→ AIM OF THE TASK: Only these lines of the data below are wanted: the one with "Within HSE06, tellurobismuthite", the one with "Within r2SCAN+rVV10, maslovite", and any lines between them, each repeated exactly.
────────
Bi5S7 (C2/m) was studied in r2SCAN+rVV10, where its net magnetic moment equals 0.00 μB/atom.

BaSn3 (P63/mmc) was studied in r²SCAN, where its formation energy equals -0.50 eV/atom. In the lab, it shows a formation enthalpy of -46.5 kcal/mol (298 K).

Within HSE06, B3 magnesium monosulfide is found to have a calculated band gap of 4.52 eV.

Sc5Al2O2 (Imma) was studied in linear response in r2SCAN, where its electron-phonon coupling λ in r2SCAN, with any correction for spin-orbit coupling equals 0.31.

Within HSE06, tellurobismuthite (dibismuth tritelluride) is found to have a calculated band gap of 0.91 eV. As measured, it has a band gap of 0.13 eV (298 K).

Within r2SCAN+rVV10, maslovite (BiPtTe) is found to have a bulk modulus of 100 GPa.

PbSi3O8 (P3221) was studied in G0W0 with spin-orbit coupling, where its calculated band gap equals 5.04 eV.

Within Boltzmann equation in r2SCAN, ilmenite-type zinc metatitanate (temperature: 600) is found to have a mean lattice thermal conductivity at 600 K by the Boltzmann equation in r2SCAN of 3.26 W/(m K), a lattice thermal conductivity in its worst direction at 600 K by the Boltzmann equation in r2SCAN of 2.79 W/(m K), a ratio of the best direction's lattice thermal conductivity to the worst's at 600 K by the Boltzmann equation in r2SCAN of 1.26, a mean width of the phonons, as a share of their frequency, at 600 K by the Boltzmann equation in r2SCAN of 7.24 % and a share of the lattice thermal conductivity that is tunnelling between modes at 600 K by the Boltzmann equation in r2SCAN of 26.37 %.

Within G0W0 from r2SCAN, NbMo3 (Immm) is found to have a lifetime of electrons at 2 eV by G0W0 of 17.0 fs, an inelastic mean free path of electrons at 2 eV by G0W0 of 8.0 nm, an inelastic mean free path of electrons at 5 eV by G0W0 of 1.3 nm, a lifetime of holes at 2 eV by G0W0 of 9.3 fs and an inelastic mean free path of holes at 2 eV by G0W0 of 4.1 nm.

HgSc2O4 (Fd-3m) was studied in r2SCANh, where its net magnetic moment equals 0.00 μB/atom.

Ag2W2O7 (P-1) was studied in HSE06, where its volume equals 14.9 Å³/atom. As measured, it has a volume of 13.88 Å³/atom (diffraction).

Within r²SCAN, scheelite-type strontium chromate(VI) is found to have a shear modulus of 32 GPa and a Young's modulus of 85 GPa.

Y3VO6 (R-3) was studied in Meep, on r2SCAN+U with the gap of HSE06, where its wire-grid extinction ratio at 193 nm equals 4.9 dB and its wire-grid transmittance at 193 nm equals 72 %.

Within HSE06, KYO2 (R-3m) is found to have a calculated band gap of 5.62 eV.

Within DD-r2SCANH with spin-orbit coupling, Sr2SiS4 (P21) is found to have an excess of the least direct gap over the band gap by DD-r2SCANH of 0.19 eV.

Within rev-vdW-DF2, Ca2Tl2N (P-3m1) is found to have a formation energy of -0.67 eV/atom.

Sr2Sb2O7 (Imma) was studied in HSE06, where its lattice thermal conductivity in its best direction at 300 K by the Boltzmann equation in HSE06 equals 4.10 W/(m K).

manganese(II) aluminate spinel was studied in r2SCAN+rVV10, where its net magnetic moment equals 0.00 μB/atom.

zinc chromite (ZnCr2O4) (Fd-3m) was studied in PBEsol, where its mean linear thermal expansion at 300 K in the full quasi-harmonic approximation by PBEsol equals 4.3 10⁻⁶/K and its share of the positive part of the expansion at 300 K that modes with a negative Grüneisen parameter cancel, by PBEsol equals 13 %. Measurements on it find a linear thermal expansion coefficient of 8.72 10⁻⁶/K (spinel).

BiIn3Te2 (P-3m1) was studied in r2SCAN+rVV10, where its bulk modulus equals 50 GPa.

ZrFe3Ge2 (P63/mmc) was studied in r2SCAN, for the best-conducting or the mean polarisation (remark: above a zero of ε1 at 1.08 eV that is too damped to count), where its energy of the lowest plasmon for the best-conducting or the mean polarisation equals 17.97 eV.

pyrochlore lanthanum dititanate (Fd-3m) was studied in DD-r2SCANH with spin-orbit coupling, where its calculated band gap equals 4.81 eV. In the lab, La2Ti2O7 (layered perovskite, P21) shows a band gap of 4.05 eV (powder, UV-Vis diffuse reflectance).

HgCdSeS (R3m) was studied in r²SCAN, where its volume equals 27.4 Å³/atom.

Mg2VO3 (I4/mmm) (temperature: 300) was studied in Boltzmann equation in r2SCAN (remark: without scattering by spins), where its mean lattice thermal conductivity at 300 K by the Boltzmann equation in r2SCAN equals 33.49 W/(m K), its lattice thermal conductivity in r2SCAN at 300 K in the worst direction equals 22.78 W/(m K) and its ratio of the best direction's lattice thermal conductivity to the worst's at 300 K by the Boltzmann equation in r2SCAN equals 1.71.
────────
→ SOLUTION TO THIS EXERCISE:
Within HSE06, tellurobismuthite (dibismuth tritelluride) is found to have a calculated band gap of 0.91 eV. As measured, it has a band gap of 0.13 eV (298 K).

Within r2SCAN+rVV10, maslovite (BiPtTe) is found to have a bulk modulus of 100 GPa.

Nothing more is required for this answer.